Monday, January 14, 2008

Prof. Wangari Maathai breaks her silence...

Political impasse will continue in the absence of dialogue
By Wangari Maathai

It is almost three weeks since the Electoral Commission of Kenya (ECK) announced the results of the disputed Presidential Elections and declared President Kibaki the winner. Almost immediately, the country was thrown into the current crisis that refuses to go away.

The ECK may have an argument as to why it got rid of both the local and international press before making the announcement exclusively before the State-owned Kenya Broadcasting Corporation (KBC). THERE MAY ALSO BE REASONS WHY the swearing in ceremony was so hurriedly conducted at State House shortly after the announcement.

However, many people wonder whether ECK had something to hide. The fact that ECK has already admitted to being under tremendous pressure to announce results, even as some commissioners were admitting that there were irregularities, only puts doubt in the credibility of the results. To those who are conversant with political games of intrigue and trickery, this was just another situation in the games politicians in this region play. The only “misfortune” is that someone got caught.

* How to complete this task:
According to the article on Kenya's disputed presidential elections, which broadcaster was present when the ECK made its announcement exclusively?

* Input data:
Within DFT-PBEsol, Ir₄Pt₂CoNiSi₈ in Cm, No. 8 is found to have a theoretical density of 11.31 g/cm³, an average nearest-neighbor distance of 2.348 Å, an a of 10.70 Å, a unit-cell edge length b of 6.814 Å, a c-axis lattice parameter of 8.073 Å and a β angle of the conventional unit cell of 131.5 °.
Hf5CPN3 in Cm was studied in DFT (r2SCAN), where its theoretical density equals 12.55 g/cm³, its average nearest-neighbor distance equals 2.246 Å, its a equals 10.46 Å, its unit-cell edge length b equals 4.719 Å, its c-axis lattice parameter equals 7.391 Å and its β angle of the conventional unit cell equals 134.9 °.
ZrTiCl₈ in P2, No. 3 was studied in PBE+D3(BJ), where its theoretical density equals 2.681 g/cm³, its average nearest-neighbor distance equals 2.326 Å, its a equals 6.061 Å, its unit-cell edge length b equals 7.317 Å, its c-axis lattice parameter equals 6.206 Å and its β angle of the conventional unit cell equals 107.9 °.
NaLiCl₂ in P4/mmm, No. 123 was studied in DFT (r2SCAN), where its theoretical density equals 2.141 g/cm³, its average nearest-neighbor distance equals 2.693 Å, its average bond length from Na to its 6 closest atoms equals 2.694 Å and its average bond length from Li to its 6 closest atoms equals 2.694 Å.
==
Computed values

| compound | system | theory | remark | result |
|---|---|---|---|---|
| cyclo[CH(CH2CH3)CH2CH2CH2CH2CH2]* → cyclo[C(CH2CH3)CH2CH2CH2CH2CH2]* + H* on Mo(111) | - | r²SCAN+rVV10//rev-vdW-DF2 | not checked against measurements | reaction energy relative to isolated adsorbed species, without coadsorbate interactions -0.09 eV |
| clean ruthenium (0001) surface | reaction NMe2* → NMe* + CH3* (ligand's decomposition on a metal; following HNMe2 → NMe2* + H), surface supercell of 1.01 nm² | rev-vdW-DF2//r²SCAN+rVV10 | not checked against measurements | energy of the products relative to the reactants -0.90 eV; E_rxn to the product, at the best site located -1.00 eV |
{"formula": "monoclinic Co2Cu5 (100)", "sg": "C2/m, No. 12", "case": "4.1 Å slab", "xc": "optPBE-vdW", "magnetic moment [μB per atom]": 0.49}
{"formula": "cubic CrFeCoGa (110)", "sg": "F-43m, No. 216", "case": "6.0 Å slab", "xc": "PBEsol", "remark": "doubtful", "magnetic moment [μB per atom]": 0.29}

* Solution for this problem:
The State-owned Kenya Broadcasting Corporation (KBC).